__TASK TO COMPLETE__. Say how many lines in the entries contain "atomic", giving only the number.

__EXERCISE MATERIAL__.
● ● ●

beta-Si$_{3}$N$_{4}$ in P6$_{3}$/m, no. 176, Pb$_{Si}$, charge -2, atom: Pb with 4 N at 2.23 to 2.59 Å, part of the defect / PBEsol ΔSCF on r²SCAN geometries (remark: such values missed their lab check, which had only other elements; the frozen core may make Pb's shifts too large) / Pb 4f binding energy minus that of lead substituting for silicon in charge state 0: -2.06 eV
monoclinic HfO$_{2}$ in P2$_{1}$/c, no. 14, Pb$_{Hf}$, charge -2, atom: Pb with 7 O at 2.25 to 2.55 Å, part of the defect / PBEsol ΔSCF on r²SCAN geometries (remark: such values missed their lab check, which had only other elements; the frozen core may make Pb's shifts too large) / Pb 4f binding energy minus that of lead substituting for hafnium in charge state 0: -1.66 eV
monoclinic ZrO$_{2}$, Pb$_{Zr}$, charge -2, atom: Pb with 7 O at 2.26 to 2.56 Å, part of the defect / HSE06 ΔSCF on r²SCAN geometries (remark: such values missed their lab check, which had only other elements; the frozen core may make Pb's shifts too large) / Pb 4f binding energy minus that of lead substituting for zirconium in charge state 0: -1.84 eV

DFT results

[v2-sregTM] CaPt2GaPb (space group P4/nmm), biaxially strained by -1.6% in the (001) plane: DOS within ~0.2 eV of E_F = 0.474 states/eV per atom
[GGA-PBEsol] V5WFe4 (space group P4/mmm) (remark: doubtful): DOS within ~0.2 eV of E_F = 1.141 states/eV per atom, spin polarisation near the Fermi level = 44.07 %
[GGA-PBEsol] Sc3Cu4 (space group I4/mmm): DOS within ~0.2 eV of E_F = 0.730 states/eV per atom, spin polarisation near the Fermi level = 35.31 %, arithmetic mean of the Voigt and Reuss shear moduli = 39.62 GPa, VRH Young's modulus = 104.0 GPa, c11 = 126.0 GPa, c12 = 86.61 GPa
[DFT-LDA] L12 Fe3Ga (space group Pm-3m), uniaxial strain ε = +1.5% along [111]: DOS within ~0.2 eV of E_F = 0.741 states/eV per atom, mean magnitude of the group velocity on the Fermi surface = 2.577 10⁵ m/s, spin polarisation near the Fermi level = 6.64 %, maximum local spin moment = 2.199 μ_B, ΔE vs. the undeformed cell = 2.577 meV atom⁻¹, uniaxial normal stress (compression negative) = 4.975 GPa; vs experiment: unstrained Fe3Ga (Fm-3m): ordered moment = 1.5 μB (for Fe, 298 K, site A)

- triclinic Na4TaSb3O12 (P-1, #2): SevenNet-0 (machine-learned potential) energy of mixing from NaTaO3 and NaSbO3 in the Pnma structure -8.189 meV/atom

Computed values

HSEsol run on monoclinic Fr₂CuAlF₆ in C2/m, No. 12 finished: calculated smallest valence-to-conduction band separation at the same k-point = 3.86 eV, ρ = 5.64 g/cm^3, energy above the lowest-energy combination of other phases = 73 meV/atom
r²SCAN run on tetragonal LaAu₃Zn₅ in P4mm, No. 99 finished: ΔEf = -0.40 eV atom⁻¹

Simulation summary

IrRuO4 [Cmmm], (010) in-plane biaxial strain of -0.8% | DFT-PBEsol | cell volume per atom 10.3 A^3/atom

{"formula": "Mn5In", "sg": "Cmmm, #65", "xc": "PBEsol", "volume per atom [A^3/atom]": 12.3}
{"formula": "Hf5S2Se4Te4", "sg": "P3m1", "xc": "r²SCAN+D3(BJ)", "D(E) averaged from about 0.4 eV below to about 0.4 eV above EF [states/eV per atom]": 0.189}
{"formula": "Hf2Co3Si", "sg": "P6_3/mmc, #194", "xc": "MACE-MPA-0 (machine-learned potential)", "remark": "without LO-TO splitting", "highest phonon wavenumber at q = 0 (without LO–TO splitting) [1/cm]": 367}
{"formula": "LuB2C2", "sg": "P4/mbm", "xc": "r2SCAN", "D(E) averaged from about 0.2 eV below to about 0.2 eV above EF [states/eV per atom]": 0.159}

DFT results

Calculations on neutral N at an interstitial site in Ir (C2/m, #12) (27-atom supercell) with HSE yield an electronic DOS in a window of about ±0.4 eV centered on the Fermi energy of 0.749 states/eV per atom.

Calculations on N-site O (site 3 of 4) in Ti3Hf3C2N4 (P4mm, #99) (1/16 substitution) with vdW-DF2 yield an electronic DOS in a window of about ±0.4 eV centered on the Fermi energy of 0.300 states/eV per atom.

Calculations on a neutral Mo vacancy in Cr4MoHf (F-43m, #216) (24-atom supercell) with GGA-PBEsol yield an electronic DOS in a window of about ±0.4 eV centered on the Fermi energy of 0.959 states/eV per atom.

Calculations on Si-site Ge (site 1 of 4) in TiSi4TaC6 (P3m1, #156) (1/16 substitution) with r2SCAN+SOC yield an electronic DOS in a window of about ±0.4 eV centered on the Fermi energy of 0.164 states/eV per atom.

With HSE, we obtain for Rh3Se8 (R-3, #148) an electronic DOS in a window of about ±0.4 eV centered on the Fermi energy of 0.247 states/eV per atom.

Calculations on LaRhNiSnSb (Cmme) with rev-vdW-DF2 yield an electronic DOS in a window of about ±0.4 eV centered on the Fermi energy of 0.587 states/eV per atom.

Calculations on Y-site Lu in cubic Laves phase Co2Y (Fd-3m, #227) (1/8 substitution) with r²SCAN yield an electronic DOS in a window of about ±0.4 eV centered on the Fermi energy of 0.831 states/eV per atom, a spin polarization near the Fermi level of -57.52 %, a cell spin magnetic moment of 16.17 μ_B and a largest single-site spin moment (m_max) of 1.420 μ_B.

Calculations on Y-site Ta (next to 2 Cu, 3 S and 1 Se) in CuY4SeS2 (P2/m, #10) (1/16 substitution) with GGA-PBEsol yield an electronic DOS in a window of about ±0.4 eV centered on the Fermi energy of 0.509 states/eV per atom.

With HISS, we obtain for a neutral Sc vacancy in ZrSc6S8 (Fm-3m, #225) (30-atom supercell) an electronic DOS in a window of about ±0.4 eV centered on the Fermi energy of 0.345 states/eV per atom.

Calculations on La2AsTe (R3m, #160) with optB88-vdW yield an electronic DOS in a window of about ±0.4 eV centered on the Fermi energy of 0.539 states/eV per atom.

With LDA, we obtain for a neutral Mg vacancy (next to 2 Mg and 6 Zn) in Zn3Mg4 (R-3, #148) (28-atom supercell) an electronic DOS in a window of about ±0.4 eV centered on the Fermi energy of 0.303 states/eV per atom.

Calculations on GaPt2SrGe (P4/nmm, #129) with r2SCAN+SOC yield an electronic DOS in a window of about ±0.4 eV centered on the Fermi energy of 0.521 states/eV per atom.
amorphous Te-Se-As (15 at.% Se and 5 at.% As, balance Te) by r2SCAN+rVV10 (remark: a learned potential made the glass) → harmonic vibrational heat capacity per unit mass at 500 K 0.210 J/(g K), harmonic vibrational heat capacity per unit mass at 600 K 0.211 J/(g K)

Q: What does GFN1-xTB (tight binding) give for InB₃P₄ [R3m]?
A: The lowest optical phonon frequency at Γ (imaginary shown as negative) is 32.67 cm-1.

Task: estimate the r²SCAN result for Ga₅NP₂As₂ [R3m].
Answer: atomic volume 19 Å³/atom

Task: estimate the PET-MAD-S 1.6 (machine-learned potential) result for Ag₂SeBr₆ [Fm-3m] (remark: without LO-TO splitting).
Answer: highest optical phonon frequency at Γ 236 cm-1

Task: estimate the LDA result for CoNiGeSi [P2₁] (+1.2% uniaxial strain along [010]).
Answer: electronic DOS in a window of about ±0.2 eV centered on the Fermi energy 0.435 states/eV per atom, ΔE vs. the undeformed cell 0.978 meV atom⁻¹ and axial stress under uniaxial loading (tensile positive) 2.224 GPa

Q: What does PBE give for NaAgH₂S₂ [Pccm]?
A: The unit cell dimension a is 5.397 Å, the b-axis length is 6.404 Å, the c-axis lattice parameter is 7.155 Å, the volumetric mass density is 2.646 g/cm^3 and the mean NN distance is 1.821 Å.

Q: What does PBE give for the strontium chromium phosphide SrCr₉P₅ [P6₃/mmc]?
A: The net magnetic moment μ is 0.1 Bohr magnetons per atom.

Task: estimate the PBEsol result for MgZnPF [P-6m2].
Answer: volumetric mass density 3.396 g/cm^3, mean NN distance 2.268 Å, unit cell dimension a 3.929 Å, c-axis lattice parameter 5.109 Å and average nearest-neighbor distance at the 5-coordinate P site 2.383 Å

Q: What does MACE-MPA-0 (machine-learned potential) give for the gallium telluride Ga₇Te₁₀ [R32] (+2.4% uniaxial strain along [1-100])?
A: The atomic volume is 34 Å³/atom.
In the lab, unstrained Ga7Te10 (R32) shows a volume of 31.10 Å³/atom (diffraction).

Task: estimate the rSCAN result for Au₃NiSn₄ intermetallic [P-3m1].
Answer: electronic DOS in a window of about ±0.2 eV centered on the Fermi energy 0.325 states/eV per atom

Q: What does PBE give for Pb2TiSnO6 [Pmm2] (-0.75% biaxial strain in the (001) plane)?
A: The calculated smallest valence-to-conduction band gap at the same k-point is 2.200 eV.

Task: estimate the PBE result for CdZnSeTe [Pmm2].
Answer: atomic volume 30 Å³/atom

Q: What does LDA give for a nanosheet of zirconium disulfide (ZrS₂) (-1% biaxial strain in its plane)?
A: The electron affinity is 5.6 eV.

Task: estimate the PBEsol result for ZrSiC₂ [P3m1].
Answer: ΔHf 0.0 eV per atom

Q: What does SevenNet-0 (machine-learned potential) give for PdPtS2 [P-3m1]?
A: The ΔHf is -0.2 eV per atom.

Q: What does r2SCAN+rVV10 give for WReSe4 [P-6m2] (at 2 GPa)?
A: The calculated band-gap energy is 0.0 eV.

Q: What does PBEsol give for wurtzite InN [P63mc] (-0.75% biaxial strain in the (0001) plane)?
A: The εzz (z normal to the (0001) plane) is 0.590 %.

According to rigid-ion Morse (force field), BaCu$_{2}$O$_{2}$ [I4$_{1}$/amd, No. 141] (+1.5% biaxial strain parallel to (110)) (remark: doubtful: it relaxed to a cell whose proportions differ from the given one's by over 8%) has an average volume per atom of 16.2 Å3/atom. Experiment gives unstrained BaCu2O2 (I41/amd) a volume of 16.48 Å³/atom (diffraction).

At the DFT (r2SCAN) level, HfScIr2 [P42/mmc] (+2.4% uniaxial strain along [100]) shows a lattice parameter c of 6.617 Å, a D$_{calc}$ of 14.79 g/cm3, an average nearest-neighbor distance ⟨d$_{NN}$⟩ of 2.804 Å, a shortest Hf–neighbor distance in the first coordination shell of 2.797 Å, a maximum first-shell bond length around hafnium of 2.812 Å and an avg. transverse strain ε$_{T}$ of -1.282 %.

At the r²SCAN+D3(BJ) level, LiAuH$_{2}$ [R$\bar{3}$m, No. 166] shows a hole eff. mass (directional harmonic avg.) of 0.146 m₀.

At the DFT (PBEsol) level, rock salt tin monotelluride (-2.4% [001] uniaxial strain) shows a strain energy of 8.235 meV per atom and a uniaxial tensile stress (negative in compression) of -3.706 GPa.

According to PET-OMat-S (machine-learned potential), Ti$_{3}$NbCu$_{2}$ [P4/mmm, No. 123] has an average volume per atom of 15.6 Å3/atom.

At the PET-OMAD-S (machine-learned potential) level, Hf$_{4}$SiC$_{3}$ [P6$_{3}$/mmc, No. 194] shows a lowest optical phonon frequency at Γ (imaginary shown as negative) of 42.23 cm-1.

At the r²SCAN+D3(BJ) level, carbon diselenide (CSe$_{2}$) [P4$_{2}$/mnm, No. 136] (remark: doubtful) shows an electron effective mass m* of 1.07 m₀.

At the DFT (r2SCAN) level, Cu$_{2}$CrGaO$_{4}$ [P$\bar{3}$m1, No. 164] (parallel spins) shows an average volume per atom of 11.0 Å3/atom.

At the evGW0@r²SCAN level, ordered In$_{0.5}$Al$_{0.5}$Sb [P3m1, No. 156] shows a calculated smallest direct gap of 1.286 eV.

According to DFT (PBEsol), CrCo$_{2}$ [Cmcm, No. 63] (-1% biaxial strain parallel to (001)) has a DOS within ~0.2 eV of E$_{F}$ of 1.105 states/eV per atom, a strain energy of 3.959 meV per atom and an avg. in-plane stress (+ = tension) of -6.464 GPa.

According to DFT (PBEsol), YRh$_{2}$P$_{2}$ [P4/nmm, No. 129] (ε = +2% along [001], all other strain components zero) has a DOS within ~0.2 eV of E$_{F}$ of 0.488 states/eV per atom, a strain energy of 4.737 meV per atom and a uniaxial tensile stress (negative in compression) of 5.085 GPa.

At the DFT (PBEsol) level, Ag$_{3}$BiO$_{4}$ [P1, No. 1] shows a DOS within ~0.4 eV of E$_{F}$ of 0.496 states/eV per atom and an E − E(I$\bar{4}$2m ordering) of -86.38 meV per atom.

At the GAM level, KYbBr3 [Pm-3m] (+1.5% biaxial strain in the (111) plane, other dimensions held) shows an electron effective mass m* of 0.36 m₀.

At the HSE12s level, BaCa2NP [P4/mmm] (at 3 GPa) shows a calculated smallest direct gap of 0.472 eV.

According to DFT (r2SCAN), full-Heusler TiRu$_{2}$Si (+0.5% [110] uniaxial strain) has an average volume per atom of 13.3 Å3/atom.

At the DFT (PBEsol) level, D019 Fe$_{3}$Ga (+2% [0001] uniaxial strain) shows a net magnetic moment μ of 1.62 Bohr magnetons per atom.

● ● ●

__ANSWER TO THIS TASK__. 3